# Default StarMDP configuration
# This is loaded when no CLI arguments are provided

# environment and broad experiment params
env: StarMDP_with_random_flinging
N_experiments: 2  # seeds. 3-30
N_iterations: 2  # online iterations per seed. 2-15
episode_length: 8  # 8 for StarMDP, 10 for Gridworld
env_move_prob: 0.7  # 0.7 for StarMDP, 0.8 for Gridworld
phi_name: id_short  # options: state_counts, id_short, id_long, final_state
do_offline_BC: true
N_offline_trajs: 2  # starmdp: 2, gridworld: 10 (more and BC solves it)

# offline learning
delta_offline: 0.05
N_confset_size: 200  # for offline confset construction: (noise-matrices, random generation in online_learning if no BC, or size of initial sample for rejection-sampling-from-sample)
which_confset_construction_method: rejection-sampling-from-all  # noise-matrices, rejection-sampling-from-sample, rejection-sampling-from-all
which_hellinger_calc: exact  # options: exact (bhattacharyya), approx (local-avg)
n_transition_model_epochs_offline: 5
offlineradius_formula: hardcode_radius  # options: full, ignore_bracket, only_alpha (formerly ignore_beta_in_confset_radius), hardcode_radius_scaled, hardcode_radius (formerly via providing float value to override_offlineradius)
offlineradius_override_value: 0.9
replace_mle_with_optimal_policy_in_offline_confset: true  # in offline confset, replace pi_MLE with pi_true

# online learning
N_rollouts: 10
delta_online: 0.05
W: 1
w_MLE_epochs: 10
w_initialization: uniform
w_sigmoid_slope: 10
xi_formula: smaller_start  # full, smaller_start (formerly true override)
n_transition_model_epochs_online: 5
online_confset_recalc_phi: false  # whether to use precomputed values or not
online_confset_bonus_multiplier: 0.01  # 0.01 for starMDP, 0.008 for gridworld. leave "1" for 'no multiplier'. (formerly multiply_bonus_inside_online_confset)
use_true_T_in_online: false
gamma_t_hardcoded_value: 0.2  # 0.2 for starMDP, 0.15 for gridworld. (formerly override_gamma_t)
baseline_search_space: all_policies  # "random_sample" (of size N_confset_size), "all_policies", "augmented_ball" (augmenting BRIDGE's ball to N_confset_size's size with random policies)

# verbosity
verbose: ["loop-summary", "warnings"]  # list, either [] or any combination of 'full', 'loop-summary', 'radius-calc', 'offline-confset', 'online-confset', 'warnings', 'losses'

# which experiments to run
run_bridge: true
run_baseline: true

# saving
save_results: true
run_ID: debug  # options: None (creates unique 3-digit ID), or string.
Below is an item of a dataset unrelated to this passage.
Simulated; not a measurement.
{"material": "InP/MgS₀.₁₈₇₅Se₀.₈₁₂₅ on InP(110)", "family": "junctions between semiconductors of different families", "design": {"substrate": "InP", "face": "110", "first": "InP", "second": "MgS0.1875Se0.8125"}, "junction": "InP/MgS₀.₁₈₇₅Se₀.₈₁₂₅ on InP(110)", "substrate": "InP", "face": "110", "method": "VASP. Each layer is strained to the substrate's lattice and relaxed in r²SCAN+rVV10. Its band edges are HSE06's, plus the shift that spin–orbit coupling gives the valence edge in r²SCAN. A superlattice of the two, relaxed in r²SCAN, lines them up. An alloy's conduction edge is the centre of its lowest unfolded valley. Its valence edge comes from the centre of its cell's three top levels, split again by the standard three-band formula, with its parents' calculated splitting under this strain and the cell's own strength of spin–orbit coupling.", "check_against_measurements": {"summary": "Against 14 measured junctions between families, the barrier for holes missed by 0.38 eV on average and by up to 0.75. Ten have germanium or its tin alloy as one side, six of them from one laboratory, and all ten steps came out too large in size. Only two join a III–V to a II–VI, and both came out about 0.2 eV too small. The other two, with silicon and copper chloride, came out 0.6 eV too small, and silicon-rich layers were left out of these rules after that was seen. Ten were measured on (001), where the offset depends on the interface's make-up, and all were calculated on (110). Barriers for electrons missed by 0.34 on average, their changes were no better than predicting none, and the gaps weren't scored.", "properties": {"barrier for holes": {"bar": "missed, with values 0.38 eV off on average against a bar of 0.34, though its error in a change is 0.17 where predicting no change has 0.49", "least_change_taken_as_resolved": "0.65 eV"}}, "failed": {"barrier for electrons": "an error in a change of 0.34 eV, against a bar of 0.17 and 0.33 for predicting no change"}}, "limits": "The atoms are at rest and the interfaces abrupt. Each layer is taken as coherent and uniform, whether or not it could be grown so. This method's gaps are mostly too small, by up to about 0.3 eV in cubic III–V compounds, 0.5 in cubic II–VI ones and 0.9 in ZnO, so it can close a narrow gap that is really open. Real interfaces between families mix and dope each other, which is left out. Against the centre of the top levels in cells of 256 atoms, in r²SCAN without spin–orbit coupling, an alloy's valence edge was mostly within 0.04 eV, but up to 0.12 too low in alloys of very unlike anions, whose highest, partly localised level lay up to 0.18 above it. The small cell also mixes the valleys, so the conduction edge can lie 0.3 eV above the cell's lowest level, and is then uncertain by about 0.1.", "definition": "A barrier is the step in energy that a carrier meets in passing from the first layer into the second, as the mean of the superlattice's two interfaces. For electrons it is the second layer's conduction edge less the first's, and for holes the first layer's valence edge less the second's.", "barriers_eV": {"HSE06": {"electrons": 0.762, "holes": 1.536}, "HSE06 with spin–orbit coupling": {"electrons": 0.762, "holes": 1.455}}, "alignment_as_calculated": "of type I, with both carriers in the first layer", "first_layer": {"material": "InP", "cell": "four atoms", "unstrained_a_by_Vegards_law_A": 5.885, "mean_strain_in_plane_percent": 0.0, "strain_along_growth_axis_percent": -0.0, "mean_tensile_stress_in_plane_GPa": -0.0, "mean_bond_lengths_A": {"In–P": 2.548}, "band_gap_eV": {"HSE06": 1.411, "HSE06 with spin–orbit coupling": 1.384}, "HSE06_valleys_above_conduction_edge_eV": {"Γ": [0.0], "L": [0.81, 0.81, 0.81, 0.81], "X": [0.97, 0.97, 0.97], "Δ": [1.04, 1.04, 1.04]}, "r2SCAN_splitting_of_top_two_valence_bands_eV": 0.0, "structure_before_relaxing": {"cell_A": [[4.161, 0.0, 0.0], [0.0, 5.885, 0.0], [0.0, 0.0, 4.161]], "symbols": ["In", "P", "In", "P"], "positions_A": [[0.0, 0.0, 1.04], [0.0, 1.471, 3.121], [2.081, 2.942, 3.121], [2.081, 4.414, 1.04]]}, "structure_after_relaxing": {"cell_A": [[4.161, 0.0, 0.0], [0.0, 5.885, 0.0], [0.0, 0.0, 4.161]], "symbols": ["In", "P", "In", "P"], "positions_A": [[0.0, 0.0, 1.04], [0.0, 1.471, 3.121], [2.081, 2.942, 3.121], [2.081, 4.414, 1.04]]}}, "second_layer": {"material": "MgS0.1875Se0.8125", "cell": "one special quasirandom structure of 32 atoms", "unstrained_a_by_Vegards_law_A": 5.88, "mean_strain_in_plane_percent": 0.09, "strain_along_growth_axis_percent": -0.16, "mean_tensile_stress_in_plane_GPa": 0.1, "mean_bond_lengths_A": {"Mg–S": 2.471, "Mg–Se": 2.565}, "band_gap_eV": {"HSE06": 3.709, "HSE06 with spin–orbit coupling": 3.602}, "HSE06_valleys_above_conduction_edge_eV": {"Γ": [0.0], "X": [0.61, 0.61, 0.61], "Δ": [0.79, 0.8, 0.79], "L": [1.65, 1.65, 1.66, 1.66]}, "splitting_of_top_two_valence_bands_from_its_parents_under_this_strain_eV": 0.006, "small_cells_own_highest_level_above_the_valence_edge_eV": 0.013, "structure_before_relaxing": {"cell_A": [[8.323, 0.0, 0.0], [0.0, 11.77, 0.0], [0.0, 0.0, 8.311]], "symbols": ["Mg", "S", "Mg", "S", "Mg", "Se", "Mg", "Se", "Mg", "S", "Mg", "Se", "Mg", "Se", "Mg", "Se", "Mg", "Se", "Mg", "Se", "Mg", "Se", "Mg", "Se", "Mg", "Se", "Mg", "Se", "Mg", "Se", "Mg", "Se"], "positions_A": [[0.0, 0.0, 1.039], [0.0, 1.471, 3.117], [2.081, 2.942, 3.117], [2.081, 4.414, 1.039], [0.0, 0.0, 5.195], [0.0, 1.471, 7.272], [2.081, 2.942, 7.272], [2.081, 4.414, 5.195], [0.0, 5.885, 1.039], [0.0, 7.356, 3.117], [2.081, 8.828, 3.117], [2.081, 10.299, 1.039], [0.0, 5.885, 5.195], [0.0, 7.356, 7.272], [2.081, 8.828, 7.272], [2.081, 10.299, 5.195], [4.161, 0.0, 1.039], [4.161, 1.471, 3.117], [6.242, 2.942, 3.117], [6.242, 4.414, 1.039], [4.161, 0.0, 5.195], [4.161, 1.471, 7.272], [6.242, 2.942, 7.272], [6.242, 4.414, 5.195], [4.161, 5.885, 1.039], [4.161, 7.356, 3.117], [6.242, 8.828, 3.117], [6.242, 10.299, 1.039], [4.161, 5.885, 5.195], [4.161, 7.356, 7.272], [6.242, 8.828, 7.272], [6.242, 10.299, 5.195]]}, "structure_after_relaxing": {"cell_A": [[8.323, 0.0, 0.0], [0.0, 11.77, 0.0], [0.0, 0.0, 8.302]], "symbols": ["Mg", "S", "Mg", "S", "Mg", "Se", "Mg", "Se", "Mg", "S", "Mg", "Se", "Mg", "Se", "Mg", "Se", "Mg", "Se", "Mg", "Se", "Mg", "Se", "Mg", "Se", "Mg", "Se", "Mg", "Se", "Mg", "Se", "Mg", "Se"], "positions_A": [[0.002, 0.046, 1.098], [0.015, 1.489, 3.1], [2.019, 2.94, 3.05], [2.053, 4.424, 1.068], [0.006, 0.081, 5.13], [0.022, 1.493, 7.279], [2.069, 3.042, 7.328], [2.059, 4.41, 5.159], [0.06, 5.897, 1.099], [0.009, 7.34, 3.106], [2.02, 8.77, 3.118], [2.057, 10.289, 1.059], [-0.0, 5.926, 5.125], [0.006, 7.331, 7.271], [2.076, 8.83, 7.261], [2.058, 10.306, 5.169], [4.16, -0.026, 1.043], [4.148, 1.495, 3.099], [6.305, 2.885, 3.109], [6.271, 4.422, 1.062], [4.154, 0.013, 5.186], [4.136, 1.5, 7.281], [6.248, 2.948, 7.274], [6.263, 4.404, 5.169], [4.102, 5.801, 1.045], [4.156, 7.342, 3.095], [6.306, 8.761, 3.113], [6.266, 10.294, 1.059], [4.162, 5.863, 5.174], [4.155, 7.328, 7.276], [6.247, 8.825, 7.266], [6.263, 10.31, 5.169]]}}, "superlattice_before_relaxing": {"cell_A": [[8.323, 0.0, 0.0], [0.0, 11.77, 0.0], [0.0, 0.0, 33.25]], "symbols": ["In", "P", "In", "P", "In", "P", "In", "P", "In", "P", "In", "P", "In", "P", "In", "P", "In", "P", "In", "P", "In", "P", "In", "P", "In", "P", "In", "P", "In", "P", "In", "P", "In", "P", "In", "P", "In", "P", "In", "P", "In", "P", "In", "P", "In", "P", "In", "P", "In", "P", "In", "P", "In", "P", "In", "P", "In", "P", "In", "P", "In", "P", "In", "P", "Mg", "S", "Mg", "S", "Mg", "Se", "Mg", "Se", "Mg", "S", "Mg", "Se", "Mg", "Se", "Mg", "Se", "Mg", "Se", "Mg", "Se", "Mg", "Se", "Mg", "Se", "Mg", "Se", "Mg", "Se", "Mg", "Se", "Mg", "Se", "Mg", "S", "Mg", "S", "Mg", "Se", "Mg", "Se", "Mg", "S", "Mg", "Se", "Mg", "Se", "Mg", "Se", "Mg", "Se", "Mg", "Se", "Mg", "Se", "Mg", "Se", "Mg", "Se", "Mg", "Se", "Mg", "Se", "Mg", "Se"], "positions_A": [[0.0, 0.0, 1.04], [0.0, 1.471, 3.121], [2.081, 2.942, 3.121], [2.081, 4.414, 1.04], [0.0, 0.0, 5.202], [0.0, 1.471, 7.282], [2.081, 2.942, 7.282], [2.081, 4.414, 5.202], [0.0, 0.0, 9.363], [0.0, 1.471, 11.444], [2.081, 2.942, 11.444], [2.081, 4.414, 9.363], [0.0, 0.0, 13.524], [0.0, 1.471, 15.605], [2.081, 2.942, 15.605], [2.081, 4.414, 13.524], [0.0, 5.885, 1.04], [0.0, 7.356, 3.121], [2.081, 8.828, 3.121], [2.081, 10.299, 1.04], [0.0, 5.885, 5.202], [0.0, 7.356, 7.282], [2.081, 8.828, 7.282], [2.081, 10.299, 5.202], [0.0, 5.885, 9.363], [0.0, 7.356, 11.444], [2.081, 8.828, 11.444], [2.081, 10.299, 9.363], [0.0, 5.885, 13.524], [0.0, 7.356, 15.605], [2.081, 8.828, 15.605], [2.081, 10.299, 13.524], [4.161, 0.0, 1.04], [4.161, 1.471, 3.121], [6.242, 2.942, 3.121], [6.242, 4.414, 1.04], [4.161, 0.0, 5.202], [4.161, 1.471, 7.282], [6.242, 2.942, 7.282], [6.242, 4.414, 5.202], [4.161, 0.0, 9.363], [4.161, 1.471, 11.444], [6.242, 2.942, 11.444], [6.242, 4.414, 9.363], [4.161, 0.0, 13.524], [4.161, 1.471, 15.605], [6.242, 2.942, 15.605], [6.242, 4.414, 13.524], [4.161, 5.885, 1.04], [4.161, 7.356, 3.121], [6.242, 8.828, 3.121], [6.242, 10.299, 1.04], [4.161, 5.885, 5.202], [4.161, 7.356, 7.282], [6.242, 8.828, 7.282], [6.242, 10.299, 5.202], [4.161, 5.885, 9.363], [4.161, 7.356, 11.444], [6.242, 8.828, 11.444], [6.242, 10.299, 9.363], [4.161, 5.885, 13.524], [4.161, 7.356, 15.605], [6.242, 8.828, 15.605], [6.242, 10.299, 13.524], [0.002, 0.046, 17.743], [0.015, 1.489, 19.745], [2.019, 2.94, 19.696], [2.053, 4.424, 17.713], [0.006, 0.081, 21.776], [0.022, 1.493, 23.925], [2.069, 3.042, 23.973], [2.059, 4.41, 21.804], [0.06, 5.897, 17.744], [0.009, 7.34, 19.751], [2.02, 8.77, 19.763], [2.057, 10.289, 17.704], [8.322, 5.926, 21.77], [0.006, 7.331, 23.916], [2.076, 8.83, 23.906], [2.058, 10.306, 21.814], [4.16, 11.744, 17.688], [4.148, 1.495, 19.744], [6.305, 2.885, 19.754], [6.271, 4.422, 17.708], [4.154, 0.013, 21.831], [4.136, 1.5, 23.927], [6.248, 2.948, 23.919], [6.263, 4.404, 21.814], [4.102, 5.801, 17.69], [4.156, 7.342, 19.74], [6.306, 8.761, 19.758], [6.266, 10.294, 17.704], [4.162, 5.863, 21.819], [4.155, 7.328, 23.922], [6.247, 8.825, 23.911], [6.263, 10.31, 21.815], [0.002, 0.046, 26.046], [0.015, 1.489, 28.048], [2.019, 2.94, 27.998], [2.053, 4.424, 26.016], [0.006, 0.081, 30.078], [0.022, 1.493, 32.227], [2.069, 3.042, 32.276], [2.059, 4.41, 30.107], [0.06, 5.897, 26.047], [0.009, 7.34, 28.054], [2.02, 8.77, 28.065], [2.057, 10.289, 26.006], [8.322, 5.926, 30.072], [0.006, 7.331, 32.218], [2.076, 8.83, 32.209], [2.058, 10.306, 30.117], [4.16, 11.744, 25.991], [4.148, 1.495, 28.047], [6.305, 2.885, 28.057], [6.271, 4.422, 26.01], [4.154, 0.013, 30.134], [4.136, 1.5, 32.229], [6.248, 2.948, 32.221], [6.263, 4.404, 30.116], [4.102, 5.801, 25.993], [4.156, 7.342, 28.042], [6.306, 8.761, 28.061], [6.266, 10.294, 26.007], [4.162, 5.863, 30.121], [4.155, 7.328, 32.224], [6.247, 8.825, 32.214], [6.263, 10.31, 30.117]]}, "superlattice_after_relaxing": {"cell_A": [[8.323, 0.0, 0.0], [0.0, 11.77, 0.0], [0.0, 0.0, 33.25]], "symbols": ["In", "P", "In", "P", "In", "P", "In", "P", "In", "P", "In", "P", "In", "P", "In", "P", "In", "P", "In", "P", "In", "P", "In", "P", "In", "P", "In", "P", "In", "P", "In", "P", "In", "P", "In", "P", "In", "P", "In", "P", "In", "P", "In", "P", "In", "P", "In", "P", "In", "P", "In", "P", "In", "P", "In", "P", "In", "P", "In", "P", "In", "P", "In", "P", "Mg", "S", "Mg", "S", "Mg", "Se", "Mg", "Se", "Mg", "S", "Mg", "Se", "Mg", "Se", "Mg", "Se", "Mg", "Se", "Mg", "Se", "Mg", "Se", "Mg", "Se", "Mg", "Se", "Mg", "Se", "Mg", "Se", "Mg", "Se", "Mg", "S", "Mg", "S", "Mg", "Se", "Mg", "Se", "Mg", "S", "Mg", "Se", "Mg", "Se", "Mg", "Se", "Mg", "Se", "Mg", "Se", "Mg", "Se", "Mg", "Se", "Mg", "Se", "Mg", "Se", "Mg", "Se", "Mg", "Se"], "positions_A": [[-0.0, -0.045, 1.152], [-0.0, 1.538, 3.135], [2.08, 3.015, 3.109], [2.082, 4.419, 0.992], [-0.0, 0.059, 5.218], [0.0, 1.529, 7.301], [2.08, 3.002, 7.297], [2.08, 4.468, 5.21], [-0.0, 0.058, 9.384], [-0.002, 1.517, 11.475], [2.08, 2.991, 11.466], [2.08, 4.468, 9.386], [0.001, 0.065, 13.58], [0.005, 1.486, 15.69], [2.075, 2.926, 15.546], [2.083, 4.48, 13.543], [0.0, 5.84, 1.152], [-0.0, 7.422, 3.135], [2.079, 8.899, 3.114], [2.082, 10.306, 1.002], [-0.0, 5.943, 5.217], [-0.0, 7.411, 7.3], [2.08, 8.884, 7.291], [2.08, 10.354, 5.21], [-0.0, 5.942, 9.386], [-0.002, 7.412, 11.469], [2.08, 8.885, 11.45], [2.08, 10.356, 9.372], [-0.0, 5.949, 13.563], [0.01, 7.336, 15.689], [2.077, 8.772, 15.497], [2.083, 10.364, 13.53], [4.161, -0.038, 1.16], [4.161, 1.541, 3.142], [6.242, 3.015, 3.114], [6.239, 4.421, 1.001], [4.161, 0.058, 5.22], [4.16, 1.53, 7.3], [6.242, 3.0, 7.292], [6.242, 4.469, 5.21], [4.161, 0.056, 9.381], [4.163, 1.52, 11.466], [6.243, 2.995, 11.45], [6.242, 4.47, 9.374], [4.16, 0.075, 13.57], [4.156, 1.49, 15.681], [6.246, 2.902, 15.504], [6.24, 4.48, 13.523], [4.16, 5.847, 1.16], [4.161, 7.425, 3.142], [6.242, 8.9, 3.112], [6.239, 10.306, 0.998], [4.161, 5.942, 5.22], [4.161, 7.412, 7.3], [6.242, 8.884, 7.294], [6.242, 10.354, 5.211], [4.161, 5.94, 9.382], [4.162, 7.415, 11.461], [6.242, 8.891, 11.461], [6.242, 10.356, 9.377], [4.161, 5.958, 13.554], [4.152, 7.337, 15.683], [6.246, 8.754, 15.521], [6.239, 10.358, 13.552], [0.0, 0.051, 17.743], [0.014, 1.452, 19.768], [2.018, 2.891, 19.694], [2.056, 4.38, 17.716], [0.008, 0.021, 21.772], [0.014, 1.445, 23.909], [2.069, 2.97, 23.953], [2.059, 4.364, 21.798], [0.071, 5.874, 17.733], [0.012, 7.29, 19.76], [2.019, 8.711, 19.763], [2.058, 10.274, 17.724], [8.328, 5.886, 21.773], [0.009, 7.289, 23.914], [2.073, 8.793, 23.896], [2.06, 10.258, 21.801], [4.162, 11.746, 17.679], [4.148, 1.456, 19.761], [6.305, 2.834, 19.755], [6.265, 4.404, 17.724], [4.157, -0.047, 21.825], [4.147, 1.451, 23.911], [6.251, 2.914, 23.901], [6.266, 4.371, 21.801], [4.089, 5.798, 17.671], [4.153, 7.296, 19.751], [6.307, 8.693, 19.759], [6.266, 10.272, 17.735], [4.158, 5.818, 21.823], [4.153, 7.292, 23.917], [6.251, 8.779, 23.899], [6.266, 10.256, 21.8], [-0.001, 0.006, 26.028], [0.014, 1.451, 28.02], [2.017, 2.897, 27.954], [2.058, 4.373, 25.979], [0.005, 0.011, 30.021], [-0.001, 1.445, 32.16], [2.074, 2.957, 32.204], [2.054, 4.363, 30.055], [0.064, 5.833, 26.028], [0.011, 7.288, 28.022], [2.018, 8.717, 28.037], [2.058, 10.255, 25.991], [8.324, 5.884, 30.04], [-0.001, 7.337, 32.164], [2.075, 8.846, 32.222], [2.055, 10.253, 30.08], [4.162, 11.71, 25.981], [4.147, 1.456, 28.034], [6.305, 2.842, 28.035], [6.265, 4.38, 25.993], [4.159, -0.069, 30.087], [4.161, 1.448, 32.17], [6.247, 2.954, 32.225], [6.267, 4.366, 30.089], [4.098, 5.764, 25.984], [4.152, 7.294, 28.033], [6.307, 8.698, 28.019], [6.264, 10.253, 25.986], [4.159, 5.806, 30.105], [4.162, 7.339, 32.174], [6.247, 8.852, 32.211], [6.269, 10.253, 30.059]]}, "run_times": ["r²SCAN+rVV10 relaxation of a strained layer in VASP, 2 runs (4 to 32 atoms): 53 to 4,487 s each on 16 vCPUs (AMD EPYC, Intel Xeon).", "r²SCAN and HSE06 levels of a strained layer in VASP, 2 runs (4 to 32 atoms): 90 to 1,513 s each on 16 vCPUs (AMD EPYC, Intel Xeon).", "r²SCAN levels of a strained layer, without and with spin–orbit coupling, in VASP, 2 runs (4 to 32 atoms): 52 to 383 s each on 16 vCPUs (AMD EPYC, Intel Xeon).", "r²SCAN relaxation of the superlattice in VASP (128 atoms): 2,930 s on 60 vCPUs (AMD EPYC)."]}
"barrier_eV": {"r²SCAN": 1.25, "HSE06": 1.24, "DD-PBE0": 1.27, "HISS": 1.3, "HSE06, relaxed": 1.2}, "barrier's_range_across_methods": {"eV": 0.1, "percent_of_their_mean": 8}, "zero-point_change_eV": 0.01, "rates": {"100 °C": {"prefactor_THz": 13.0, "log10_of_the_rate_per_second": {"r²SCAN": -3.7, "HSE06": -3.6, "DD-PBE0": -4.1, "HISS": -4.5, "HSE06, relaxed": -3.1}, "range_in_decades": 1.3}, "250 °C": {"prefactor_THz": 15.0, "log10_of_the_rate_per_second": {"r²SCAN": 1.2, "HSE06": 1.3, "DD-PBE0": 0.9, "HISS": 0.6, "HSE06, relaxed": 1.6}, "range_in_decades": 1.0}, "400 °C": {"prefactor_THz": 16.0, "log10_of_the_rate_per_second": {"r²SCAN": 3.9, "HSE06": 3.9, "DD-PBE0": 3.7, "HISS": 3.5, "HSE06, relaxed": 4.2}, "range_in_decades": 0.7}}}]}], "note_on_the_runs": "A run of rough relaxations has up to four, with the time of all and the steps of the longest.", "run_times": ["rough r²SCAN relaxations of a search, in our DFT code, 3 runs (167 atoms): 322 to 421 s each on 8 vCPUs (AMD EPYC).", "rough r²SCAN bands, with their saddles and descents, in our DFT code, 18 runs (167 atoms): 182 to 1,065 s each on 8 vCPUs (AMD EPYC).", "r²SCAN saddle search and single point, in our DFT code, 5 runs (167 atoms): 219 to 302 s each on 8 vCPUs (AMD EPYC).", "single points in HSE06, DD-PBE0, HISS, with the search for lower states, in our DFT code, 6 runs (167 atoms): 39 to 55 s each on one H200.", "HSE06 saddle search and single point, in our DFT code, 3 runs (167 atoms): 28 to 34 s each on one H200.", "r²SCAN relaxation and single point, in our DFT code, 4 runs (167 atoms): 200 to 310 s each on 8 vCPUs (AMD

If string, checks if dir exists -- if yes, loads & does what's specified in 'loaded_run_purpose', if no, runs new experiment.
loaded_run_behaviour: overwrite  # options: "continue" (load metrics, sim what's missing, re-plot), "redo" (load params, re-sim, re-plot), "overwrite" (don't load anything, write to dir with current params)

# plotting
which_plot_subopt: cumulative_regret  # "suboptimality_percent" or "regret" or "cumulative_regret"
plot_logy: true
plot_slim: true